Sunday, December 11, 2011

What I Do

So I’ve been in my volunteer placement a month now and I finally feel ready to explain a little bit about what it is I do here.

I work in the C4D Section of the UNICEF KCO. I help to coordinate campaigns on PMTCT and VMMC with the GoK and NASCOP. I also support the work of our F4L and YLL campaigns, in line with our section’s RWP and IRs and as outlines in my TOR.

(I shall award a prize to whoever understands all of these!)

This is just to illustrate how much the UN loves acronyms. Every time I think I have them all down I read an email or hear someone mention another one that I am unfamiliar with and it sends me on a frantic google and Wikipedia search for meaning.

So yes, what does all of that actually mean? What do I do all day? I work as part of the Communication for Development team in the UNICEF Kenya Country Office. Our role is to support the other UNICEF sections such as Health, Nutrition, Child Protection etc, if they are putting together a communications campaign, whether its through the mass media (TV, radio, online) or whether its an interpersonal communications campaign, maybe using youth or religious leaders to spread particular messages. The messages might be about good hygiene and handwashing practices, the proper use of Insecticide Treated Nets, or around how to prevent the transmission of HIV/AIDS from mother to child (PMTCT).

In practice this means that I spend lots of my time in meetings, either within UNICEF or with other stakeholders and groups that we work with. We work closely with the Government of Kenya on many of our campaigns so the Ministries of Public Health, or the Ministry for Youth and Sport are big partners of ours. We also work through existing community groups and network. The Faith for Life initiative (F4L as referenced above) involves UNICEF working with the Inter Religious Council of Kenya which is a grouping of many Christian churches in Kenya, as well as many Islamic communities. We often use the services of outside creative agencies to help design particular campaigns, or communication materials like posters, handbooks and the like, but UNICEF are there to give structured feedback. We also spend a good bit of time trying to measure the impact of our work so we either conduct monitoring and evaluation ourselves, or get our partners to help with this.

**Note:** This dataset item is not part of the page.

0.6897], ["Ho", 0.3624, 0.4698, 0.9288], ["O", 0.9662, 0.158, 0.9173], ["O", 0.4502, 0.4458, 0.9639], ["O", 0.2163, 0.4107, 0.7884], ["O", 0.9994, 0.6696, 0.913], ["O", 0.668, 0.8601, 0.9613], ["O", 0.9116, 0.7367, 0.827], ["O", 0.4808, 0.5197, 0.8029], ["O", 0.1455, 0.4897, 0.9154], ["O", 0.3006, 0.152, 0.6328], ["O", 0.0145, 0.0366, 0.6356], ["O", 0.7413, 0.4281, 0.7531], ["O", 0.8051, 0.8571, 0.9091], ["Nb", 0.6213, 0.452, 0.7777], ["Nb", 0.481, 0.8408, 0.8217], ["O", 0.381, 0.6832, 0.6368], ["O", 0.7481, 0.3569, 0.6905], ["O", 0.5242, 0.5892, 0.6886], ["O", 0.7359, 0.6573, 0.7816], ["Nb", 0.6494, 0.1738, 0.9335], ["Ho", 0.0654, 0.1757, 0.7805], ["Ho", 0.7753, 0.6349, 0.9161], ["O", 0.9958, 0.226, 0.7412], ["O", 0.1579, 0.1026, 0.744], ["O", 0.151, 0.9271, 0.6856], ["O", 0.9636, 0.6253, 0.6856], ["Nb", 0.4794, 0.8184, 0.9348], ["O", 0.619, 0.8265, 0.8023], ["O", 0.5066, 0.8359, 0.8605], ["O", 0.0761, 0.8128, 0.7405], ["Nb", 0.3728, 0.1044, 0.814], ["O", 0.7971, 0.0484, 0.8633], ["O", 0.2284, 0.9305, 0.795], ["O", 0.716, 0.4507, 0.8154], ["O", 0.1667, 0.8476, 0.6372], ["O", 0.4801, 0.0057, 0.8137], ["O", 0.9669, 0.9869, 0.9623]]}, "definitions": "The barrier for holes is the channel's valence edge less the insulator's, and that for electrons is the insulator's conduction edge less the channel's. By our own rule, the glass's valence edge passes over one filled level for every 20 anions, which in oxides usually puts it 0.2 to 0.7 eV under the highest, and with nitrogen can put it further. Its conduction edge passes over up to as many empty levels that are spread over fewer than ten atoms.", "run_times": ["r²SCAN and HSE06 on the channel's crystal in our DFT code (4 atoms): 11 s on 16 vCPUs (Intel Xeon).", "melt, quench and vibrations of the glass with PET-MAD, 6 runs (99 atoms): 928 to 1,948 s each on 4 vCPUs (AMD EPYC, Intel Xeon).", "r²SCAN relaxation of the glass in our DFT code, 6 runs (99 atoms): 305 to 1,123 s each on 16 vCPUs (Intel Xeon).", "levels of the glass in our DFT code, once with HSE06 and twice with dielectric-dependent PBE0, 6 runs (99 atoms): 369 to 822 s each on 16 vCPUs (Intel Xeon).", "melt and quench of the insulator on the channel with PET-MAD, 10 runs (276 atoms): 977 to 2,527 s each on 16 vCPUs (AMD EPYC).", "r²SCAN relaxation of the stack in our DFT code, 10 runs (366 atoms): 427 to 1,225 s each on 16 vCPUs (AMD EPYC, Intel Xeon)."]}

So what did I do this past week? As we're coming to the end of the calendar year lots of the work we're doing at the moment is reporting on what happened in 2011 and looking forward to 2012 on what can be improved. On Monday I helped my boss to put together some of our annual reports so I tried to collate lots of information from different reports to try and see if our programmes have made an impact in our key impact areas. On Tuesday I attended a meeting with other UNICEF departments to review how well we're working together and what we can improve on for next year. On Wednesday I was at a large Kenya Country Office (KCO) Annual review meeting where all of the different sections presented their achievements for the year. On Thursday I sat in on a Faith for Life training session for religious leaders in Huruma slum where they were briefed on child and maternal health best practices so that they can spread these messages to their congregations. A lot of it was in Swahili (highlighting my own need for more lessons urgently) but I still learned loads; it helped to show me what this programme entails 'on the ground' as it were. And on Friday I went with my manager to a meeting with the National Aids and STI Control Programme, UNAIDS, UNFPA and other on our joint PMTCT campaign and what we can do to promote it further next year.

The role is a rather atypical VSO role for a number of reasons. Firstly instead of working for a local NGO or Community-Based Organisation (CBO) - as the vast majority of VSO volunteers do – I am volunteering within a UN agency, and a rather large office at that. This means that I often have resources available to me that other volunteers do not have, I have a good size office, a computer with good internet access and clear structures to work within (most of the time). They also serve pretty nice coffee and the grounds are lush and gorgeous (and replete with monkeys!). On the other hand it means that I have extra bureaucracies and systems to work within. Lots of paperwork. Lots.

Relatedly, I am not engaged in the sort of organisational capacity building that other VSOs are typically involved in. The Kenya Country Office is a high functioning organisation, I am more doing a job than developing the organisation.

So I hope that makes it a bit clearer what it is I am doing out here. If this has been too development speak-y, let me know and I’ll be less techy in future posts or clarify anything that’s too woolly in this one.